Document passage:

-------

BS> for (my $j = 0; $j < 3; $j++){
BS> my $i = $j;
BS> $ref1[$i] = sub{print "Case 2 = $i OK\n"};
BS> }


you copied the value before it hit 3 but even so, all the closures will
print 2. you never printed the closure earlier in the list and haven't
seen that bug yet.

BS> What is wrong with "Case 1"? I first encountered the problem in a Tk
BS> application and wrote this case as a aide to solving it. The successful
BS> "Case 2" was found by trial and error. Both appear to conform to
BS> section of "Programming Perl" on closures.

case 2 is not successful, you just didn't test it enough.

the variable being closed upon is visible to all closures created where
that variable is in scope. ATM, i can't think of a simple way to do what
you want. perhaps you have an XY problem and think you need to solve it
this way but really don't? what is the original problem?

uri

 

[Bill Smith]

--snip background info.

-------

Answer these questions from the forum excerpt on Perl closures:
1. According to the reply, what will all the closures print?
2. In what kind of application was the problem first encountered?
3. How was the successful "Case 2" found?

Data section:
-------

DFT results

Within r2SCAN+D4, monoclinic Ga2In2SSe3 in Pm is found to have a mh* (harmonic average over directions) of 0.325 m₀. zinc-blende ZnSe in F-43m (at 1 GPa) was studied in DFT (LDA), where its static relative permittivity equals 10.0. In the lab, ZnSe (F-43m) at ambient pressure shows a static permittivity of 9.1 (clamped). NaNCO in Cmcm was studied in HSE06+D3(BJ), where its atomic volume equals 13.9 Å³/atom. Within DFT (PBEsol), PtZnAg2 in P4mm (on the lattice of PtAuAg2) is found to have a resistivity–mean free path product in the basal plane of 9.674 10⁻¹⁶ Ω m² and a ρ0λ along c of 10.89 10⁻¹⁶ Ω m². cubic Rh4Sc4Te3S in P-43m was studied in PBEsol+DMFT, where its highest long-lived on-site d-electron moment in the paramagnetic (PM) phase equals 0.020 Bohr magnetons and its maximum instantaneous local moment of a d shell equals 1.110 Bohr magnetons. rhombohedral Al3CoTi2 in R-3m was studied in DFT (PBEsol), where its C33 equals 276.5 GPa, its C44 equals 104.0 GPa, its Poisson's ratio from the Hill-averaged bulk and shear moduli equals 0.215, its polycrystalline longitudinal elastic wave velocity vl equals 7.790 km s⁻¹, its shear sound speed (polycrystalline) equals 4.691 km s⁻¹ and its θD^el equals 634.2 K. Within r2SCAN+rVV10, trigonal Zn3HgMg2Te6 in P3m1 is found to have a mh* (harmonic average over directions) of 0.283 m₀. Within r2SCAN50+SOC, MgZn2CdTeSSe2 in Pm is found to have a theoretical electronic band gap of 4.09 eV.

-------

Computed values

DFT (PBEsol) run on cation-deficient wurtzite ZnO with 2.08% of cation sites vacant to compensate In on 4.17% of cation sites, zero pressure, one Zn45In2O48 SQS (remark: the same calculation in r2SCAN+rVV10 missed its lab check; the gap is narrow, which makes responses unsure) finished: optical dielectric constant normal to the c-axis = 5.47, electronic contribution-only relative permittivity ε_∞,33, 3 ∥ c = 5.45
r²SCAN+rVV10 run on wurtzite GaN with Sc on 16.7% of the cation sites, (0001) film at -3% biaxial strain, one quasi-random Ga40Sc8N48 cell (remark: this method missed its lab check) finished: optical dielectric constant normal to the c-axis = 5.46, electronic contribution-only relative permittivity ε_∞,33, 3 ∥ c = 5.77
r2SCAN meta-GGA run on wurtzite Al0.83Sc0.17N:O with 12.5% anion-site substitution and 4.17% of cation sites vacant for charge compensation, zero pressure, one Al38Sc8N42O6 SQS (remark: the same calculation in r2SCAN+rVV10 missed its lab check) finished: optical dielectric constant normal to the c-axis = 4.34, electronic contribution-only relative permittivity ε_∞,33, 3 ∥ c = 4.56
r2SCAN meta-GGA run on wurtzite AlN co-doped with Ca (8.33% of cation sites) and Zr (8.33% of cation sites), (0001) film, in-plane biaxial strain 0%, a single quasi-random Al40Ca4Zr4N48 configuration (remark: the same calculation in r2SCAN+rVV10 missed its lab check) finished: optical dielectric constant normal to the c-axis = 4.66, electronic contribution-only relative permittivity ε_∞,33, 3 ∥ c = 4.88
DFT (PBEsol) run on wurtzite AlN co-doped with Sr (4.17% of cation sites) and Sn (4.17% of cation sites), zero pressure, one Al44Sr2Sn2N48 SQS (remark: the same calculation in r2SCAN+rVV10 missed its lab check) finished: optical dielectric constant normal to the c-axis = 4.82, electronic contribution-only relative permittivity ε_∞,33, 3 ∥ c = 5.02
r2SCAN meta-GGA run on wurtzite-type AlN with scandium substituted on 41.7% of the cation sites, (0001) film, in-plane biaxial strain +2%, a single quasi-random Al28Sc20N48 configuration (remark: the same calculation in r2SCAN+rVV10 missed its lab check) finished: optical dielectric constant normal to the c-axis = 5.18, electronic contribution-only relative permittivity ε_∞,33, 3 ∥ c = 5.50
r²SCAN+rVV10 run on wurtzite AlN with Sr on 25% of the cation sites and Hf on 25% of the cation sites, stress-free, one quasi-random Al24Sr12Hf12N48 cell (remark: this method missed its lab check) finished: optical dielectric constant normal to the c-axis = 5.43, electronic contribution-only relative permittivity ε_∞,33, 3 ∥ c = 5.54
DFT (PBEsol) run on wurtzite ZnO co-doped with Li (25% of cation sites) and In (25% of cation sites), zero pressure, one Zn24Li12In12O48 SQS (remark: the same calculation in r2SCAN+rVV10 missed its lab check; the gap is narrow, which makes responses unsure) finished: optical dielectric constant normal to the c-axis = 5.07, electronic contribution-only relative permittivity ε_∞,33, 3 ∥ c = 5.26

-------

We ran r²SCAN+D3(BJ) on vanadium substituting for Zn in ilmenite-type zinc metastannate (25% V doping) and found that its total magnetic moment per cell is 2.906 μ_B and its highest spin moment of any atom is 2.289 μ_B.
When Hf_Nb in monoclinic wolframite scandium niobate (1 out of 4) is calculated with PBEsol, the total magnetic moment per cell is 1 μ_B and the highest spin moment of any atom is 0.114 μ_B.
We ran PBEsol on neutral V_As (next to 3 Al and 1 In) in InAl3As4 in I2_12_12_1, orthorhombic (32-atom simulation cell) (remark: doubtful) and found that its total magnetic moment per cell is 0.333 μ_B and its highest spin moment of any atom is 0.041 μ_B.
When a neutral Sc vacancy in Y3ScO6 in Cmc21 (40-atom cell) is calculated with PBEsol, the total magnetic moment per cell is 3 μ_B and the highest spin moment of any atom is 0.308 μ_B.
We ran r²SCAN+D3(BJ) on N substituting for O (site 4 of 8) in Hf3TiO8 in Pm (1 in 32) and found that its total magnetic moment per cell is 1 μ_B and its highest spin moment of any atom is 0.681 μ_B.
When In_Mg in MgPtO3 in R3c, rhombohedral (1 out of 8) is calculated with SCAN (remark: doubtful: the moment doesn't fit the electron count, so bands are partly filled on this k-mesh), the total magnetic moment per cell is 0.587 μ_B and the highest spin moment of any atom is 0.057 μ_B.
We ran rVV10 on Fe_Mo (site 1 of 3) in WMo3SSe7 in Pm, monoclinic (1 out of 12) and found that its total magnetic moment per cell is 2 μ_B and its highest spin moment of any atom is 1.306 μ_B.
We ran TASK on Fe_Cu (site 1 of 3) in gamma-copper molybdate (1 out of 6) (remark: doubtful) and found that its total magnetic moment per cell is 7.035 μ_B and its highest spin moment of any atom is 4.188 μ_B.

-------

Answer box:
1. They will all print 2.
2. In a Tk application.
3. By trial and error.